* [Exercise objective] According to the article about the Thomson Reuters Knowledge Graph feed, which data standard is used in healthcare to share a business level understanding of data? Please give only its name.

* [Quoted passage]
↓↓↓

The announcement by financial information provider Thomson Reuters this past week that it will offer a "Knowledge Graph feed" to its customers is big news for big data.
Why? For the first time a highly influential data provider has publicly acknowledged the effectiveness of graph-based information – as opposed to traditional database tables – in finding answers, insights and value from incredibly vast amounts of connected data.
While many in the financial services industry and other sectors have been using graph-based technology in their operations for several years, no one has touted the technology as part of a marketing strategy to attract new customers and keep existing customers happy – until now. The latest Thomson Reuters offering demonstrates that this new way of presenting and understanding data has gone mainstream.
The evolution from tables and rows to graph-based queries is a sign that traditional technology is not helping people understand today's ever-growing stores of data, and is likely the driving factor behind Thomson Reuters' decision to make the move.
For those of us who are not data scientists, knowledge graphs are interconnected or linked representations of data described semantically, i.e. with context and human meaning, that can be mined in a much more intuitive way.
If you think about it, most of us discover answers through associations and connections. For example, let's imagine that you were asked, "What was the best meal you ever had in your life?" You might first think "swordfish," which links to Maxim's restaurant in Paris, which links to New Year's Eve, and so on to form the memory.
We consciously or otherwise ask ourselves follow-up questions to flesh out memory: What was the wine? What were we wearing? What was the conversation?, etc. Every related fact deepens the picture and leads to other trains of thought.
Google, Facebook, LinkedIn and others have leveraged this predilection of the human mind to connect people, places and events in their software, interweaving personal relationships and interests with just about everything else in the world. Although it may not appear that way on the surface, these online giants are representing data as a graph or network of interconnected information. Now with recent improvements to data processing power, this extraordinary search capability is available within your company to solve business problems.
Making the news even better is that the Thomson Reuters Knowledge Graph is based on open standards initiated by Tim Berners Lee, inventor of the World Wide Web. Open standards make it much easier to share data and create a human-friendly way to understand that data.
According to Thomson Reuters, the Knowledge Graph uses "linked-data principles of the Semantic Web...in accordance with the Resource Description Framework (RDF)." This is especially important as the Financial Industry Business Ontology (FIBO) standards defining graph-based business meaning are also being adopted. Similar data standards used to share a business level understanding of data in other industries, such as CDISC for drug research and HL7 FHIR in healthcare, are being adopted as well.
Standards that share the meaning of data also enable business users without query language skills to develop sophisticated interactive graph-based searches and analytics in real-time across very large, interconnected data sets. Users will start to ask previously unasked questions that help them find the "unknown unknowns," to uncover valuable insights they didn't even know existed.

↑↑↑

* [Raw data]
↓↓↓

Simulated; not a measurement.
{"formula": "La2OSe2", "space_group": "P2_1/c", "property": "phonon spectrum", "method": {"name": "harmonic phonons by finite displacements in r²SCAN", "program": "The DFT code for the forces and phonopy 4.13 for the interpolation, with our own scripts for the force constants and sums", "known_error": "In our tests of r²SCAN on insulators without moments, the highest optical frequency at Γ, without any longitudinal shift, was typically 1.3% from the measured one (91 crystals) and the entropy at 298 K 1.2% (62), with nine in ten within about 6 and 4%, but one soft polar mode was 30% too low."}, "notes": ["The force constants are from frozen waves at 8 distinct wavevectors, on a superlattice that is at least 14 Å across.", "The LO–TO splitting is from Born charges and ε∞ found by perturbation theory with r²SCAN.", "The sums over the modes are given whether or not the crystal survives to each temperature, and leave out anharmonicity and thermal expansion.", "An instability between the calculated wavevectors could be missed, as could a weak one to a uniform strain.", "The Debye temperature is that of a Debye spectrum with the same mean frequency, and can lie far from the usual one, which rests on the sound waves.", "The dispersion's lines are in the reciprocal axes of the conventional cell, and run from Γ up to the wave that doubles the primitive cell. A point with * is interpolated, which is least sure for the lowest branches, and can make a real mode imaginary. At ζ = 0 the longitudinal modes have their shift for that direction.", "Wavevectors q are in the reciprocal axes of the conventional cell.", "The remaining notes are on the crystal's structure and ground state.", "The gap in r²SCAN is typically 20 to 30% too narrow, by our tests."], "values": {"has_imaginary_modes": false, "highest_frequency_cm-1": 415, "optical_frequencies_at_gamma_cm-1": [51, 60, 73, 78, 81, 84, 86, 87, 91, 92, 93, 99, 100, 102, 110, 112, 113, 113, 115, 118, 120, 120, 123, 124, 130, 133, 134, 138, 139, 140, 143, 144, 145, 150, 152, 157, 158, 164, 165, 166, 169, 172, 179, 182, 203, 268, 271, 282, 286, 289, 309, 314, 331, 368, 374, 375, 413], "frequencies_at_zone_boundary_cm-1": {"q = (1/2, 0, 0)": [40, 42, 42, 51, 53, 62, 80, 83, 84, 86, 88, 93, 93, 95, 96, 101, 103, 108, 109, 109, 110, 112, 112, 116, 119, 122, 123, 129, 135, 136, 138, 142, 147, 149, 150, 152, 154, 155, 159, 161, 161, 164, 166, 171, 177, 184, 192, 204, 268, 272, 283, 284, 291, 309, 314, 367, 370, 376, 396, 412], "q = (0, 0, 1/2)": [40, 40, 50, 50, 75, 75, 81, 81, 86, 86, 87, 87, 94, 94, 96, 96, 106, 106, 109, 109, 113, 113, 117, 117, 124, 124, 128, 128, 133, 133, 138, 138, 141, 141, 149, 149, 151, 151, 158, 158, 161, 161, 175, 175, 181, 181, 190, 190, 274, 274, 286, 286, 306, 306, 330, 330, 382, 382, 398, 398], "q = (1/2, 0, 1/2)": [48, 48, 54, 54, 71, 71, 74, 74, 86, 86, 87, 87, 98, 98, 103, 103, 104, 104, 112, 112, 116, 116, 117, 117, 119, 119, 125, 125, 132, 132, 135, 135, 146, 146, 147, 147, 154, 154, 157, 157, 161, 161, 176, 176, 180, 180, 189, 189, 275, 275, 285, 285, 298, 298, 335, 335, 378, 378, 400, 400], "q = (1/2, 1/2, 0)": [50, 50, 56, 56, 64, 64, 75, 75, 86, 86, 87, 87, 94, 94, 104, 104, 107, 107, 109, 109, 113, 113, 120, 120, 121, 121, 123, 123, 127, 127, 136, 136, 140, 140, 151, 151, 152, 152, 162, 162, 163, 163, 170, 170, 184, 184, 194, 194, 277, 277, 285, 285, 305, 305, 338, 338, 369, 369, 405, 405], "q = (0, 1/2, 0)": [51, 51, 52, 52, 69, 69, 76, 76, 82, 82, 87, 87, 90, 90, 99, 99, 103, 103, 109, 109, 113, 113, 118, 118, 121, 121, 127, 127, 137, 137, 141, 141, 144, 144, 151, 151, 154, 154, 156, 156, 162, 162, 168, 168, 184, 184, 193, 193, 277, 277, 286, 286, 307, 307, 334, 334, 376, 376, 404, 404], "q = (1/2, 1/2, 1/2)": [57, 57, 62, 62, 66, 66, 74, 74, 80, 80, 82, 82, 96, 96, 99, 99, 105, 105, 110, 110, 115, 115, 118, 118, 127, 127, 127, 127, 137, 137, 137, 137, 145, 145, 149, 149, 154, 154, 158, 158, 168, 168, 168, 168, 178, 178, 188, 188, 267, 267, 285, 285, 303, 303, 324, 324, 396, 396, 397, 397], "q = (0, 1/2, 1/2)": [58, 58, 63, 63, 63, 63, 75, 75, 77, 77, 82, 82, 95, 95, 97, 97, 108, 108, 108, 108, 116, 116, 116, 116, 127, 127, 129, 129, 129, 129, 137, 137, 150, 150, 151, 151, 155, 155, 159, 159, 166, 166, 172, 172, 176, 176, 186, 186, 267, 267, 285, 285, 306, 306, 323, 323, 396, 396, 399, 399]}, "dispersion_cm-1": {"(ζ, 0, 0)": {"ζ = 0": [0, 0, 0, 51, 60, 73, 78, 81, 84, 86, 87, 91, 93, 93, 99, 100, 102, 110, 112, 113, 115, 118, 118, 120, 120, 123, 128, 130, 134, 136, 138, 139, 143, 144, 145, 150, 151, 155, 157, 163, 165, 166, 166, 169, 179, 182, 191, 203, 268, 272, 282, 286, 289, 309, 314, 368, 374, 375, 397, 413], "ζ = 1/4*": [20, 24, 38, 51, 60, 61, 76, 83, 83, 88, 91, 92, 92, 96, 99, 100, 102, 106, 109, 112, 112, 116, 116, 119, 120, 121, 122, 134, 135, 135, 138, 140, 143, 147, 147, 150, 153, 156, 158, 160, 165, 166, 167, 170, 178, 183, 191, 204, 268, 272, 283, 284, 290, 309, 314, 367, 372, 376, 396, 412], "ζ = 1/2": [40, 42, 42, 51, 53, 62, 80, 83, 84, 86, 88, 93, 93, 95, 96, 101, 103, 108, 109, 109, 110, 112, 112, 116, 119, 122, 123, 129, 135, 136, 138, 142, 147, 149, 150, 152, 154, 155, 159, 161, 161, 164, 166, 171, 177, 184, 192, 204, 268, 272, 283, 284, 291, 309, 314, 367, 370, 376, 396, 412]}, "(0, ζ, 0)": {"ζ = 0": [0, 0, 0, 51, 60, 73, 78, 81, 84, 86, 90, 92, 93, 95, 99, 102, 103, 110, 112, 113, 115, 115, 118, 120, 123, 123, 124, 130, 133, 135, 138, 139, 140, 144, 145, 149, 151, 157, 157, 163, 163, 165, 166, 169, 172, 182, 195, 203, 271, 282, 286, 289, 293, 309, 331, 362, 374, 374, 375, 413], "ζ = 1/4*": [27, 29, 45, 59, 64, 71, 75, 80, 81, 83, 85, 86, 90, 92, 97, 100, 107, 108, 111, 112, 115, 117, 117, 121, 123, 123, 127, 131, 133, 134, 136, 142, 143, 144, 146, 149, 153, 157, 157, 158, 164, 164, 167, 169, 172, 185, 195, 199, 272, 281, 286, 288, 298, 311, 328, 352, 367, 377, 392, 411], "ζ = 1/2": [51, 51, 52, 52, 69, 69, 76, 76, 82, 82, 87, 87, 90, 90, 99, 99, 103, 103, 109, 109, 113, 113, 118, 118, 121, 121, 127, 127, 137, 137, 141, 141, 144, 144, 151, 151, 154, 154, 156, 156, 162, 162, 168, 168, 184, 184, 193, 193, 277, 277, 286, 286, 307, 307, 334, 334, 376, 376, 404, 404]}, "(0, 0, ζ)": {"ζ = 0": [0, 0, 0, 51, 60, 74, 78, 81, 84, 86, 87, 91, 93, 99, 100, 102, 103, 110, 112, 113, 114, 115, 118, 120, 120, 123, 127, 130, 134, 135, 138, 139, 140, 143, 144, 145, 150, 151, 157, 162, 165, 166, 169, 172, 179, 182, 187, 203, 268, 282, 286, 289, 309, 311, 314, 345, 368, 374, 395, 413], "ζ = 1/4*": [24, 27, 50, 51, 56, 76, 78, 81, 82, 85, 88, 93, 94, 95, 98, 99, 105, 106, 109, 112, 113, 115, 118, 119, 123, 125, 128, 132, 133, 135, 135, 139, 140, 143, 147, 147, 149, 153, 156, 161, 163, 163, 171, 175, 180, 181, 187, 199, 270, 280, 285, 287, 304, 311, 321, 339, 373, 383, 391, 409], "ζ = 1/2": [40, 40, 50, 50, 75, 75, 81, 81, 86, 86, 87, 87, 94, 94, 96, 96, 106, 106, 109, 109, 113, 113, 117, 117, 124, 124, 128, 128, 133, 133, 138, 138, 141, 141, 149, 149, 151, 151, 158, 158, 161, 161, 175, 175, 181, 181, 190, 190, 274, 274, 286, 286, 306, 306, 330, 330, 382, 382, 398, 398]}}, "density_of_states": {"bin_width_cm-1": 25, "percent_of_modes": [0, 3, 8, 15, 18, 15, 14, 6, 0, 0, 2, 5, 4, 2, 1, 4, 2]}, "mean_frequency_cm-1": 162, "mean_frequency_by_element_cm-1": {"La": 118, "O": 318, "Se": 128}, "debye_temperature_of_the_mean_frequency_K": 311, "widest_gap_cm-1": 63, "branch_groups": [{"branches": 48, "range_cm-1": [0, 204], "kinetic_energy_percent": {"Se": 49, "La": 49}}, {"branches": 12, "range_cm-1": [267, 415], "kinetic_energy_percent": {"O": 94}}], "zero_point_energy_meV_per_atom": 30.1, "vibrational_free_energy_meV_per_atom": {"50 K": 29, "100 K": 25, "200 K": 4, "298 K": -28, "600 K": -169, "1000 K": -415}, "vibrational_entropy_J_per_K_mol_atoms": {"50 K": 4.3, "100 K": 13.1, "200 K": 26.6, "298 K": 35.7, "600 K": 52.5, "1000 K": 65.1}, "isochoric_heat_capacity_J_per_K_mol_atoms": {"50 K": 8.6, "100 K": 16.5, "200 K": 21.8, "298 K": 23.4, "600 K": 24.5, "1000 K": 24.8}, "isochoric_specific_heat_at_298_K_J_per_g_K": 0.259, "mean_on_site_force_constant_N_per_m": {"La": 134, "O": 100, "Se": 85}, "rms_displacement_along_one_axis_at_298_K_Å": {"La": 0.085, "O": 0.094, "Se": 0.097}, "rms_displacement_along_one_axis_at_0_K_Å": {"La": 0.035, "O": 0.061, "Se": 0.044}, "rms_displacement_by_axis_at_298_K_Å": {"La": {"a": 0.084, "b": 0.086, "c": 0.084}, "O": {"a": 0.093, "b": 0.095, "c": 0.094}, "Se": {"a": 0.095, "b": 0.097, "c": 0.095}}}, "structure": {"cell": {"a": 9.011, "b": 7.487, "c": 7.453, "beta": 99.47}, "sites": [["La", "4e", 0.0761, 0.1432, 0.3227], ["La", "4e", 0.3563, 0.5524, 0.2448], ["O", "4e", 0.1143, 0.0845, 0.6484], ["Se", "4e", 0.1762, 0.6359, 0.561], ["Se", "4e", 0.4213, 0.2243, 0.4719]], "relaxed_in": "r²SCAN", "starting_structure": "a calculated one from the Materials Project"}, "ground_state": {"method": "r²SCAN", "program": "dft", "energy_above_hull_meV_per_atom": 0, "magnetic_order": "none"}, "notes_on_the_results": {"notes": ["The optical frequencies at Γ are without the shift of the longitudinal modes, which takes none above the highest.", "The zone's boundary is listed only where a wave doubles the cell. The softest mode there has 67% of its kinetic energy on La and 29% on Se, and moves the atoms mostly along c."]}, "run_times": {"this_property": ["r²SCAN single point (20 atoms, 32 k-points): 39 s on 4 vCPUs (Intel Xeon).", "r²SCAN single point, 138 runs: from 9 s (20 atoms, 32 k-points) to 94 s (40 atoms, 16 k-points) on 16 vCPUs, summing to 66 min.", "r²SCAN DFPT permittivity and Born charges with their ground state (20 atoms, 36 k-points, further k-points of its own for the field's response): 68 s on 16 vCPUs (Intel Xeon).", "phonopy, phonon spectrum and thermal properties from given force constants (20 atoms): 12 s on 4 vCPUs (Intel Xeon).", "phonopy, phonon density of states from given force constants (20 atoms): 6 s on 4 vCPUs (AMD EPYC).", "phonopy, phonon dispersion from given force constants (20 atoms): 4 s on 4 vCPUs (AMD EPYC).", "Together these used 18 vCPU-hours."]}}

↑↑↑

* [Answer space] HL7 FHIR